*** TEXT EXCERPT ***
Code Monkey home page Code Monkey logo

medium_stats's Introduction

Medium Stats Scraper

CircleCI codecov

A command-line tool and Python package to fetch your Medium profile statistics and save the data as JSON.

Executes the same API and Graphql requests as the Medium front-end does, providing you with the data as it is, pre-rendered.

Install

$ pip install medium-stats

Setup

Step 1

To make authenticated requests to Medium for your stats, the CLI tool needs two cookies from a signed-in Medium session - "sid" and "uid".

If you want to manually find and store your cookies:

  • Sign in to Medium
  • Get to your browser's developer tools and find the tab that holds cookies:
    • Application for Chrome
    • Storage for Firefox
  • Scroll through the cookies for medium.com until you find 'sid' and 'uid'

Create a .medium_creds.ini file to hold these cookie values:

cat > path_to_directory/.medium_creds.ini << EOF
[your_medium_handle_here]
sid=insert_sid_value_here
uid=insert_uid_value_here
EOF

#Note: the default behavior of the package will search your home directory for 
#this file, but you are welcome to set it to whatever directory you like and 
#pass that path as an argument to the CLI tool.

#Note: your Medium "handle" is your Medium username without the "@" prefix,
#e.g. "olivertosky" from https://medium.com/@olivertosky

If you want to automatically find and store your cookies:

$ pip install medium-stats[selenium]

This installs some extra dependencies allowing a webscraper to authenticate to Medium on your behalf and grab your "sid" and "uid" cookies. Note: You must already have Chrome installed.

Currently only valid for Gmail OAuth:

$ medium-stats fetch_cookies -u [HANDLE] --email [EMAIL] --pwd [PASSWORD]

# Or specify that your password should be pulled from an environment variable:
$ export MEDIUM_AUTH_PWD='[PASSWORD]'
$ medium-stats fetch_cookies -u [HANDLE] --email [EMAIL] --pwd-in-env

Step 2 - Optional:

Create a directory for your stats exports; the CLI tool will run under the working directory by default.
*** End of TEXT EXCERPT ***
# WORK TASK A:
According to the Medium Stats Scraper introduction, which two cookies from a signed-in Medium session does the CLI tool need?
# WORK TASK B:
Check each statement against the Medium Stats Scraper introduction, replying yes if it agrees and no if it does not, and quote the deciding words for each: (i) In Firefox, cookies are held in the Application tab. (ii) Unless told otherwise, the package looks for the credentials file in the home directory. (iii) Chrome has to be installed already for the automatic way of getting the cookies.
*** ENTRIES PROVIDED ***
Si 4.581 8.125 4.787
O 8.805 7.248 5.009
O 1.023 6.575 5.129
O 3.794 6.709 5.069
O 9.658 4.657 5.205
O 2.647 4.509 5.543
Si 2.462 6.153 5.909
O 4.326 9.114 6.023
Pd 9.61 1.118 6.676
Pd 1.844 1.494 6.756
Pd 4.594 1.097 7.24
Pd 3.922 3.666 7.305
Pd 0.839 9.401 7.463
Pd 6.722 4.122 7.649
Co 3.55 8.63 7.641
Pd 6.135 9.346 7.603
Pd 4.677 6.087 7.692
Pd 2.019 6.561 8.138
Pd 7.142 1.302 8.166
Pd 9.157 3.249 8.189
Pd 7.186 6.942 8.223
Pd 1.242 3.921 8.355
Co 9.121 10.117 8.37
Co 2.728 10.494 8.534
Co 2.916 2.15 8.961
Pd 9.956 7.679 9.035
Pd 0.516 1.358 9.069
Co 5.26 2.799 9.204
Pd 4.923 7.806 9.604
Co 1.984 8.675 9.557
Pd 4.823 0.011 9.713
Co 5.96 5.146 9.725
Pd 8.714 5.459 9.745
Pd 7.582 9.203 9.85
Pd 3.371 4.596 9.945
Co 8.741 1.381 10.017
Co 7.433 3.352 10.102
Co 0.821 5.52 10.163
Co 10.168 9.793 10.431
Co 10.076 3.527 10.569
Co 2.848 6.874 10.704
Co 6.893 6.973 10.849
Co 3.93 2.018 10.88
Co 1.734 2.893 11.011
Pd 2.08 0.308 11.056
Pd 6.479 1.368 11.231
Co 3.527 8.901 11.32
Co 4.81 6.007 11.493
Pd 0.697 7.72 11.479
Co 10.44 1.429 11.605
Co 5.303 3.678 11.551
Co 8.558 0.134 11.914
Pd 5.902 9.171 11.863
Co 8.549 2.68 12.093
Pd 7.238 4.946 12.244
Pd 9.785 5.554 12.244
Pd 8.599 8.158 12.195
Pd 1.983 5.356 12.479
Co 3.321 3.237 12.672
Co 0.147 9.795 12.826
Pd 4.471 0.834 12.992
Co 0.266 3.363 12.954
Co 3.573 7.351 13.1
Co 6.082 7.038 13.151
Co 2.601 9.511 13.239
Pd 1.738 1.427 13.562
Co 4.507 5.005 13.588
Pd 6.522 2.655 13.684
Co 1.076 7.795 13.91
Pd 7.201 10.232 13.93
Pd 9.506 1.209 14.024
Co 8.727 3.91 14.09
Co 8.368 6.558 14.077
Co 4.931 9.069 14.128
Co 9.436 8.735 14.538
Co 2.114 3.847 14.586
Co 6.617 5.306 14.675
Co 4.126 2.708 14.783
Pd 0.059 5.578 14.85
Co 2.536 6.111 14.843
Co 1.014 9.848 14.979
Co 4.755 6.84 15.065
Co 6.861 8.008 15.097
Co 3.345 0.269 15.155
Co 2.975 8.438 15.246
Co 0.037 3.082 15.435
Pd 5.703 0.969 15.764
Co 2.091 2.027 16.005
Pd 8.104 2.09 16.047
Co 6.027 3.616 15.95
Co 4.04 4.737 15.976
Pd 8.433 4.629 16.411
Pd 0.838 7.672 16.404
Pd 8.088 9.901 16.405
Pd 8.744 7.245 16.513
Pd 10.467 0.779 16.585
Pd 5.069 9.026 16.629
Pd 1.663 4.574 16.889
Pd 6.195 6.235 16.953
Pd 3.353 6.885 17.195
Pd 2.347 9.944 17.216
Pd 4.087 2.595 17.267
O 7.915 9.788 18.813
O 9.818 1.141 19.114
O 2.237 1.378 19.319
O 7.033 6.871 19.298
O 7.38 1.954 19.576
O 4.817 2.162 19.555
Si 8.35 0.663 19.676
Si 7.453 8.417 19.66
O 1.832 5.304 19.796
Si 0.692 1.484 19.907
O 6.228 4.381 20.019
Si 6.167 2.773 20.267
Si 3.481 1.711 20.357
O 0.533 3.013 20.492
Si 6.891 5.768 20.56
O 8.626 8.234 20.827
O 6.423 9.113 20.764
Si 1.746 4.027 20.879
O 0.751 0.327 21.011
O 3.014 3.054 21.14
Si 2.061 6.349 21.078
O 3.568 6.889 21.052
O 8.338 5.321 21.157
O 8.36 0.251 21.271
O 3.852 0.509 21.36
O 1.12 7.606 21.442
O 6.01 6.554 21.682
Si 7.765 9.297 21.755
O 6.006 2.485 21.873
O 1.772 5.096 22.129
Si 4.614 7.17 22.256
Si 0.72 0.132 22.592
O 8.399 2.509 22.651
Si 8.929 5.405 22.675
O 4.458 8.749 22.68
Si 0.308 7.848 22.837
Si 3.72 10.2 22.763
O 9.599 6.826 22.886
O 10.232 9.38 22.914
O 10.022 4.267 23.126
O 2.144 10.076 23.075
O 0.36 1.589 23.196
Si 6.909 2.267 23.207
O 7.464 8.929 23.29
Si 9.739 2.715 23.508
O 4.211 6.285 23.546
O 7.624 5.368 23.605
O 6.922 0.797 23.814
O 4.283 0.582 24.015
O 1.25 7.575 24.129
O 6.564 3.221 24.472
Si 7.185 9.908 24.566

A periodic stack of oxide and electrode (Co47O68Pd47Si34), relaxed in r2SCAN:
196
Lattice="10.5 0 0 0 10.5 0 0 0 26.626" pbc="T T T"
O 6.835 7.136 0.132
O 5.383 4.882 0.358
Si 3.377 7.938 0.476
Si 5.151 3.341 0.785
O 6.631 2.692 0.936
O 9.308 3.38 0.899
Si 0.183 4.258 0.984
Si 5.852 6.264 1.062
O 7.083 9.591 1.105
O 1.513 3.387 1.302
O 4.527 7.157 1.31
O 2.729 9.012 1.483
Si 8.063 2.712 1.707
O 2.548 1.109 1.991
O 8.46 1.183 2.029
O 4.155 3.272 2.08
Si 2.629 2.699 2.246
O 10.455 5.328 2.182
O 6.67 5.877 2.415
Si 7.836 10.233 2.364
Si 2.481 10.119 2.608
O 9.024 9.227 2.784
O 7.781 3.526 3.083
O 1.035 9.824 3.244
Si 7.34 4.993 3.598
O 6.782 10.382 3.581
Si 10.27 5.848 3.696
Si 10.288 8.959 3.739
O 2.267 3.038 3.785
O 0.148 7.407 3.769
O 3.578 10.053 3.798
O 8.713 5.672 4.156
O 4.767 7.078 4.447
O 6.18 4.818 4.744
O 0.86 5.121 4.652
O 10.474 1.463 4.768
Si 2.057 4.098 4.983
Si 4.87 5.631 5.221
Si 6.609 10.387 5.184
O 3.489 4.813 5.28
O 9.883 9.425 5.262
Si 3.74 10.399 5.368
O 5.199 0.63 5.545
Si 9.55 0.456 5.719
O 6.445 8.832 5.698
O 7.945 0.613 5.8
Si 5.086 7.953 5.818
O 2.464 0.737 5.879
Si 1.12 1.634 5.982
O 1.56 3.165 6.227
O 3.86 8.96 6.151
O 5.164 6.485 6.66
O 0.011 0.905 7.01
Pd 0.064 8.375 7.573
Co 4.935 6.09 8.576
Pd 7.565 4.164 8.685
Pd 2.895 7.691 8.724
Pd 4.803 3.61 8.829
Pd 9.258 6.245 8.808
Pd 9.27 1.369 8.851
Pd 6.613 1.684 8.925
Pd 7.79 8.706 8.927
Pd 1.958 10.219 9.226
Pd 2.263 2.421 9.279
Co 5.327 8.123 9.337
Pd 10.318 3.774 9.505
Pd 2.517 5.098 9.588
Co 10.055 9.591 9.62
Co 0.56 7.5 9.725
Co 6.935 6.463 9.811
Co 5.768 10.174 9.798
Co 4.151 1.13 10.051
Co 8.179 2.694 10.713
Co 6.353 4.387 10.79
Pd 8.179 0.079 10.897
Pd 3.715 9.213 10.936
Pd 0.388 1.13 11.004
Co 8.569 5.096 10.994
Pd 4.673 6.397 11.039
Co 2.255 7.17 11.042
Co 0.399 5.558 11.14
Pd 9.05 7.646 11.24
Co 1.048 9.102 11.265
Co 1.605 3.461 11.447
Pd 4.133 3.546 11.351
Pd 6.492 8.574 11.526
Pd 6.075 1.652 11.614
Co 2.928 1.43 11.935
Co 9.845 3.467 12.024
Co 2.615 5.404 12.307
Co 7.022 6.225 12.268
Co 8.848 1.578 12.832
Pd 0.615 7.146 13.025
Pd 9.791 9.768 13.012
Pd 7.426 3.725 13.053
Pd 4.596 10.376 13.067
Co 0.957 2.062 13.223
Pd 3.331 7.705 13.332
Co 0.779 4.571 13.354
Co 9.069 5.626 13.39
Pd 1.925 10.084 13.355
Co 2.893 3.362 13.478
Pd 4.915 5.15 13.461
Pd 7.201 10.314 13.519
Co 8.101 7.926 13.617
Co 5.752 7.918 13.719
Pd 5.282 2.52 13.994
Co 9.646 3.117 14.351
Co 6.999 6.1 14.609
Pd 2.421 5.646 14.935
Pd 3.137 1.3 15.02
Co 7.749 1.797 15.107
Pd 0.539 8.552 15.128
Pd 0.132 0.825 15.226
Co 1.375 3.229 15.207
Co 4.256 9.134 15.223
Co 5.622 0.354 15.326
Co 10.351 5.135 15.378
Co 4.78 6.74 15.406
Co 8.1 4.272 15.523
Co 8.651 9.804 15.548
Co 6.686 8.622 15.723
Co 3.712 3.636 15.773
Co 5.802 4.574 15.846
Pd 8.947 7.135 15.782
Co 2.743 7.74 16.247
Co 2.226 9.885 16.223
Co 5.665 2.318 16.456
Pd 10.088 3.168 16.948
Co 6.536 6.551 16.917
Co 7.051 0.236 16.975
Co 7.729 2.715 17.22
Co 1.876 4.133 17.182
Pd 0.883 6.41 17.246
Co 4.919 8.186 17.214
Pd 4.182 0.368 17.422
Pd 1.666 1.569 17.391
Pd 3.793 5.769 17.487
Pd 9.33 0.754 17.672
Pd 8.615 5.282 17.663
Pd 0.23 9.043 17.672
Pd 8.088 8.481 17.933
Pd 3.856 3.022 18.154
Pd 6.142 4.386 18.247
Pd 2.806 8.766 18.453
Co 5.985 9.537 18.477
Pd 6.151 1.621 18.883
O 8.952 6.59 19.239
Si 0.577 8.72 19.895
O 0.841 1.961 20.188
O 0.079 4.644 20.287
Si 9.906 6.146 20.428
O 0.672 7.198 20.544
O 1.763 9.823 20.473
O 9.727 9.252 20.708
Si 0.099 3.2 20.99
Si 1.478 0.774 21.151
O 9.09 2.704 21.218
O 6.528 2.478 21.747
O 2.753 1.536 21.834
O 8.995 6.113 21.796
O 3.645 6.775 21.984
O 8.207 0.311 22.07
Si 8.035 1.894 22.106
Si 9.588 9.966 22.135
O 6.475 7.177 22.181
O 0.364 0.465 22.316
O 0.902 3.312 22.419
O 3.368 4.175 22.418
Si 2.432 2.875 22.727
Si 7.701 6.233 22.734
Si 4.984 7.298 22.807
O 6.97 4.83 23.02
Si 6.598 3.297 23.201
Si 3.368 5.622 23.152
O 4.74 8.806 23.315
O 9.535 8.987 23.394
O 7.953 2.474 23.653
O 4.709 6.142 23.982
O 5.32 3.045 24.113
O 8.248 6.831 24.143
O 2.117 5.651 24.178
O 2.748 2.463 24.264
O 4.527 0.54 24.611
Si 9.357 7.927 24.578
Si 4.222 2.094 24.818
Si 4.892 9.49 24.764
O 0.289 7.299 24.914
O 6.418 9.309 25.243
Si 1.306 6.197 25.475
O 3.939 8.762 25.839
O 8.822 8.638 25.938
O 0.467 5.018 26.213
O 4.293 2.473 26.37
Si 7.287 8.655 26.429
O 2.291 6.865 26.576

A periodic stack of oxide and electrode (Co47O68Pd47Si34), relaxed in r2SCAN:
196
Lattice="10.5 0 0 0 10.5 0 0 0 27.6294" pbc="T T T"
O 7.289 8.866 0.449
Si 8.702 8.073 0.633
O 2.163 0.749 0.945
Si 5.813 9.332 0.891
*** End of ENTRIES PROVIDED ***
# RESPONSE A:
"sid" and "uid"

# RESPONSE B:
(i) No: "Storage for Firefox".
(ii) Yes: "the default behavior of the package will search your home directory".
(iii) Yes: "You must already have Chrome installed."